Obviously that’s bad! You don’t want to break trades! The whole point of an exchange is that it is a transparent and predictable place to agree to trades. On the other hand if price moves are too wild, and if they are driven too much by margin calls, you’re going to blow up enough exchange participants to undermine predictability anyway. (If a lot of traders go bankrupt, it is hard to avoid breaking trades. If some of those traders are nickel producers, bankrupting them due to soaring nickel prices is an especially bad idea: You need them to make some more nickel!)
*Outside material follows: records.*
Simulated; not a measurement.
{"formula": "Ti3Cu2Al", "space_group": "P4/mmm", "property": "magnetic ground state among collinear orders", "method": {"name": "r²SCAN", "program": "dft", "known_error": "On metals with no moment on V to Ni or in an f shell in our tests, it told rightly whether a magnet has a net moment or is an antiferromagnet in 4 of 7, gave moments to 7 of 18 that have no magnetic order, and made weak magnets' moments several times too large. Its competing phases and elements may have used any of our builds. Put on one zero, their energies agreed within 0.13 meV per atom in nine of ten, but about one magnetic run in fifty ended in another state."}, "notes": ["The moments are spins alone, and a site's is that within a sphere whose radius is about 0.4 of its atom's shortest bond.", "A label such as Ti1 counts that element's sites, in the structure's order.", "The polarisation is averaged over about 0.1 eV.", "r²SCAN can give a metal moments that are too large, or that the real one lacks, and can choose the wrong order."], "caution": "Some of these results are doubtful; see the notes after them.", "values": {"magnetic_order": "ferrimagnetic", "kind_of_order_is_decided_in_this_method": false, "net_moment_μB_per_formula_unit": 0.81, "magnetisation_T": 0.11, "site_moments_μB": {"Ti1": 0.62, "Ti2": [0.66, -0.66], "Cu": [0.05, 0.0]}, "spin_polarisation_at_fermi_level_percent": 7, "list_of_orders": [{"order": "spins opposed in none of the Ti1–Ti1 pairs at 2.80 Å, all of the Ti1–Ti2 pairs at 3.66 Å and all of the Ti2–Ti2 pairs at 4.07 Å", "energy_meV_per_magnetic_atom": -5.6}, {"order": "spins opposed in none of the Ti1–Ti1 pairs at 2.80 Å, none of the Ti1–Ti2 pairs at 3.66 Å and all of the Ti2–Ti2 pairs at 4.07 Å", "energy_meV_per_magnetic_atom": -5.4}, {"order": "the ground state's order (spins opposed in none of the Ti1–Ti1 pairs at 2.80 Å, half of the Ti1–Ti2 pairs at 3.66 Å and all of the Ti2–Ti2 pairs at 4.07 Å)", "energy_meV_per_magnetic_atom": -5.0}, {"order": "parallel spins", "energy_meV_per_magnetic_atom": 0}]}, "structure": {"cell": {"a": 2.791, "c": 11.452}, "sites": [["Ti", "1a", 0, 0, 0], ["Ti", "2g", 0, 0, 0.3207], ["Cu", "2h", 0.5, 0.5, 0.1603], ["Al", "1d", 0.5, 0.5, 0.5]], "relaxed_in": "r²SCAN", "starting_structure": "a calculated one from the Alexandria database"}, "ground_state": {"method": "r²SCAN", "program": "dft", "energy_above_hull_meV_per_atom": 59}, "notes_on_the_results": {"notes": ["By their coarse meshes of k-points, the list's energies can be several meV off.", "The magnetic order is undecided, since the lowest states are too close to rank with confidence. One of them has opposed spins and no net moment, and the values are for another. Spins are parallel out to 2.79 Å, and opposed in half of the Ti1–Ti2 pairs at 3.67 Å and in none of the Ti1–Ti1 pairs at 3.95 Å.", "This is the lowest state found from 15 collinear starts. The list's distances and energies, per Ti, are from rougher runs with fewer k-points, on the structure relaxed from parallel spins. With the two compared states relaxed and with the full k-points, this state lies 7.6 meV per Ti below parallel spins. The list leaves out further states, from −3.3 up."]}}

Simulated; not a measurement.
{"formula": "LiMo6S8", "space_group": "R-3", "property": "electric field gradients and quadrupole couplings", "method": {"name": "r²SCAN", "program": "dft", "known_error": "In our tests on 74 crystals, 83 quadrupole couplings of various elements lay typically 10% from the measured ones, and within 25% four times in five, though small ones can be far off."}, "notes": ["The gradients are for atoms at rest. Vzz is the tensor's principal value of largest size. A coupling is the size of eQVzz/h, for the isotope's tabulated quadrupole moment Q (Stone, IAEA, INDC(NDS)-0833, 2021). A site's number counts its element's sites in the structure's order.", "The remaining notes are on the crystal's structure and ground state.", "A real form can lie above another if it is made at high pressure or temperature. DFT can also misrank two forms, as r²SCAN puts rutile above anatase, and hcp Co above bcc."], "caution": "Some of these results are doubtful; see the notes after them.", "structure": {"cell": {"a": 9.334, "c": 10.873}, "sites": [["Li", "3a", 0, 0, 0], ["Mo", "18f", 0.0139, 0.1723, 0.3928], ["S", "6c", 0, 0, 0.2213], ["S", "18f", 0.018, 0.3805, 0.2499]], "relaxed_in": "r²SCAN", "starting_structure": "a calculated one from the Materials Project"}, "values": {"sites": {"Li": {"Vzz_1e21_V_per_m2": -0.24, "asymmetry": 0.0, "Vzz_axis": "along c (towards a neighbouring S)", "isotope": "7Li", "quadrupole_coupling_size_MHz": 0.237, "highest_NQR_line_MHz": 0.118}, "Mo": {"Vzz_1e21_V_per_m2": 2.69, "asymmetry": 0.73, "isotope": "95Mo", "quadrupole_coupling_size_MHz": 1.43, "highest_NQR_line_MHz": 0.396}, "S1": {"Vzz_1e21_V_per_m2": -0.43, "asymmetry": 0.0, "isotope": "33S", "quadrupole_coupling_size_MHz": 0.717, "highest_NQR_line_MHz": 0.358}, "S2": {"Vzz_1e21_V_per_m2": -4.23, "asymmetry": 0.62, "isotope": "33S", "quadrupole_coupling_size_MHz": 7.11, "highest_NQR_line_MHz": 3.77}}}, "ground_state": {"method": "r²SCAN", "program": "dft", "energy_above_hull_meV_per_atom": 28, "magnetic_order": "none"}, "notes_on_the_results": {"notes": ["At Mo, S1 and S2, a coarser mesh of k-points may change the gradient by up to a quarter, or by 0.04 × 10²¹ V/m² where it is small.", "The remaining notes are on the crystal's structure and ground state.", "Another structure of this formula, one from the Materials Project in space group P-1, lies 6 meV per atom below the crystal."]}, "run_times": {"this_property": ["r²SCAN single point with electric field gradients, 2 runs (15 atoms): 7 s (324 k-points) and 12 s (686 k-points) on 16 vCPUs (AMD EPYC)."]}}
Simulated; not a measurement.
{"formula": "NaLaPo2", "space_group": "R-3m", "property": "band gap", "method": {"name": "HSE06, without phonons or spin–orbit coupling, but for the values that name the coupling", "program": "dft", "known_error": "We have no test against measurement on compounds of Po or At, and in our tests on 56 of Tl, Pb or Bi, HSE06 without spin–orbit coupling missed the measured gap by 0.5 eV on average, and was usually too wide."}, "notes": ["HSE06's band edges were sought on its k-mesh, at points where the ground state's bands lie at or near their edges, and where its own levels pointed to a narrower gap. So a place that symmetry doesn't fix is usually taken from those bands, and is only rough.", "The change that spin–orbit coupling makes to the gap is from HSE06 made self-consistent with it.", "The gap with the coupling is the one to compare with measurement.", "In our tests on 16 gaps under 4 eV, HSE06 with the coupling was 0.2 eV narrower than measured on average, and it can be 1 eV narrower in an ionic crystal.", "Coordinates of k are in the reciprocal axes of the conventional cell.", "The remaining notes are on the crystal's structure and ground state.", "Nearly all the compounds of Po from which the hull is built are copies of like elements' compounds, so a missing competing phase is likelier than usual."], "structure": {"cell": {"a": 4.707, "c": 22.719}, "sites": [["Na", "3a", 0, 0, 0], ["La", "3b", 0, 0, 0.5], ["Po", "6c", 0, 0, 0.2494]], "relaxed_in": "r²SCAN+rVV10", "starting_structure": "a guess, made by putting other elements into another crystal's structure, with its cell estimated from like compounds, by learned potentials and a fit to DFT's volumes"}, "values": {"band_gap_eV": 1.72, "gap_type": "indirect", "valence_top_at": "near k = (0.05, 0.05, 0)", "conduction_bottom_at": "zone-boundary point k = (0, 0.5, 1)", "least_direct_gap_eV": 2.61, "least_direct_gap_at": "zone-boundary point k = (0, 0.5, 1)", "band_gap_with_spin_orbit_eV": 0.96, "least_direct_gap_with_spin_orbit_eV": 1.94}, "ground_state": {"method": "r²SCAN+rVV10", "program": "dft", "energy_above_hull_meV_per_atom": 0, "band_gap_eV": 1.54, "band_gap_with_spin_orbit_eV": 0.9, "magnetic_order": "none"}, "run_times": {"this_property": ["HSE06 single point with band energies, 2 runs (4 atoms): 8 s (36 k-points, bands at 1 k-point) and 17 s (64 k-points, bands at 6 k-points) on 16 vCPUs (AMD EPYC).", "HSE06+SOC single point with band energies (4 atoms, 36 k-points, bands at 1 k-point): 58 s on 16 vCPUs (AMD EPYC).", "Together these used 22 vCPU-minutes."]}}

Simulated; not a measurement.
{"formula": "BaLa2TiO5", "space_group": "Immm", "property": "magnetic ground state among collinear orders", "method": {"name": "r²SCAN+U (U = 1.4 eV on Ti)", "program": "dft", "known_error": "On oxides and halides with a U in our tests, it told rightly whether a magnet has a net moment or is an antiferromagnet in 158 of 184, missed measured ordered moments by 0.3 μB on average, and gave an order to 10 of 11 that really have none. Its competing phases and elements may have used any of our builds. Put on one zero, their energies agreed within 0.13 meV per atom in nine of ten, but about one magnetic run in fifty ended in another state."}, "notes": ["The moments are spins alone, and a site's is that within a sphere whose radius is about 0.4 of its atom's shortest bond.", "A U can give moments to a compound with one d electron that really has none, as it does the metal SrVO₃, and VO₂, whose ions really pair."], "caution": "Some of these results are doubtful; see the notes after them.", "values": {"magnetic_order": "antiferromagnetic", "kind_of_order_is_decided_in_this_method": true, "net_moment_μB_per_formula_unit": 0.0, "site_moments_μB": {"Ba": [0.08, -0.08], "Ti": [0.6, -0.6]}, "list_of_orders": [{"order": "the ground state's order (spins opposed in all of the Ti–Ti pairs at 4.02 Å, all at 6.07 Å and half at 6.83 Å)", "energy_meV_per_magnetic_atom": -122}, {"order": "spins opposed in none of the Ti–Ti pairs at 4.02 Å, none at 6.07 Å and all at 6.83 Å", "energy_meV_per_magnetic_atom": -89}, {"order": "spins opposed in all of the Ti–Ti pairs at 4.02 Å, none at 6.07 Å and half at 6.83 Å", "energy_meV_per_magnetic_atom": -54}, {"order": "spins opposed in none of the Ti–Ti pairs at 4.02 Å, all at 6.07 Å and half at 6.83 Å", "energy_meV_per_magnetic_atom": -4.2}, {"order": "parallel spins", "energy_meV_per_magnetic_atom": 0}]}, "structure": {"cell": {"a": 4.016, "b": 6.085, "c": 11.538}, "sites": [["Ba", "2a", 0, 0, 0], ["La", "4j", 0.5, 0, 0.2878], ["Ti", "2c", 0.5, 0.5, 0], ["O", "2d", 0.5, 0, 0.5], ["O", "8l", 0, 0.2321, 0.3679]], "relaxed_in": "r²SCAN+U (U = 1.4 eV on Ti)", "starting_structure": "a calculated one from the Open Quantum Materials Database"}, "ground_state": {"method": "r²SCAN+U", "program": "dft", "energy_above_hull_meV_per_atom": 42}, "notes_on_the_results": {"notes": ["By their coarse meshes of k-points, the list's energies can be several meV off.", "The lowest calculated mixture of competing phases rests on the fitted energy of Ti, with which that metal's compounds are usually off by 0.1 eV for each of its atoms, and seldom by over 0.3. Alloys and other metal-rich compounds of Ti are left out in r²SCAN+U, and one of them might lower the mixture.", "Spins are opposed in all of the Ti–Ti pairs at 4.02 Å. The spins form alternating (110) layers, 3.4 Å apart. The pairs that O bridges at over 140° are Ti–O–Ti at 4.02 Å (180°), all opposed.", "This is the lowest state found from six collinear starts. The list's distances and energies, per Ti, are from rougher runs with fewer k-points, on the structure relaxed from parallel spins. With the two compared states relaxed and with the full k-points, this state lies 118 meV per Ti below parallel spins. The list leaves out the state without moments, which lies at +220.", "The electrons with a U may settle in several states, and this is the lowest that a search found in this cell.", "The crystal comes out as a metal with its U, which suits insulators: a U favours moments, and an order of charges or orbitals that would open a gap can be missed."]}}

So you shut everything down for a while, including retroactively, and hope that everyone can get their financing in order to make for an orderly reopening. In theory, if the people caught in the short squeeze are in fact largely big nickel producers, this should work. If you’re a nickel producer your nickel should be worth more now, and probably someone will give you some money for it.[4]
On the other hand if you’re a retail investor who was three times short nickel, this was not your week:
Investors in a niche leveraged product betting against nickel have been wiped out after the metal’s historic surge this week. Issuer WisdomTree Investments announced that the Nickel 3x Daily Short exchange-traded commodity (ticker 3NIS), which aims to deliver three times the inverse performance of the commodity, will be redeemed following “extreme and continual” movements in the metal’s price.
Elsewhere a nickel (the U.S. 5-cent coin) now contains 4.7 cents’ worth of nickel and 3.9 cents’ worth of copper so, you know, get melting.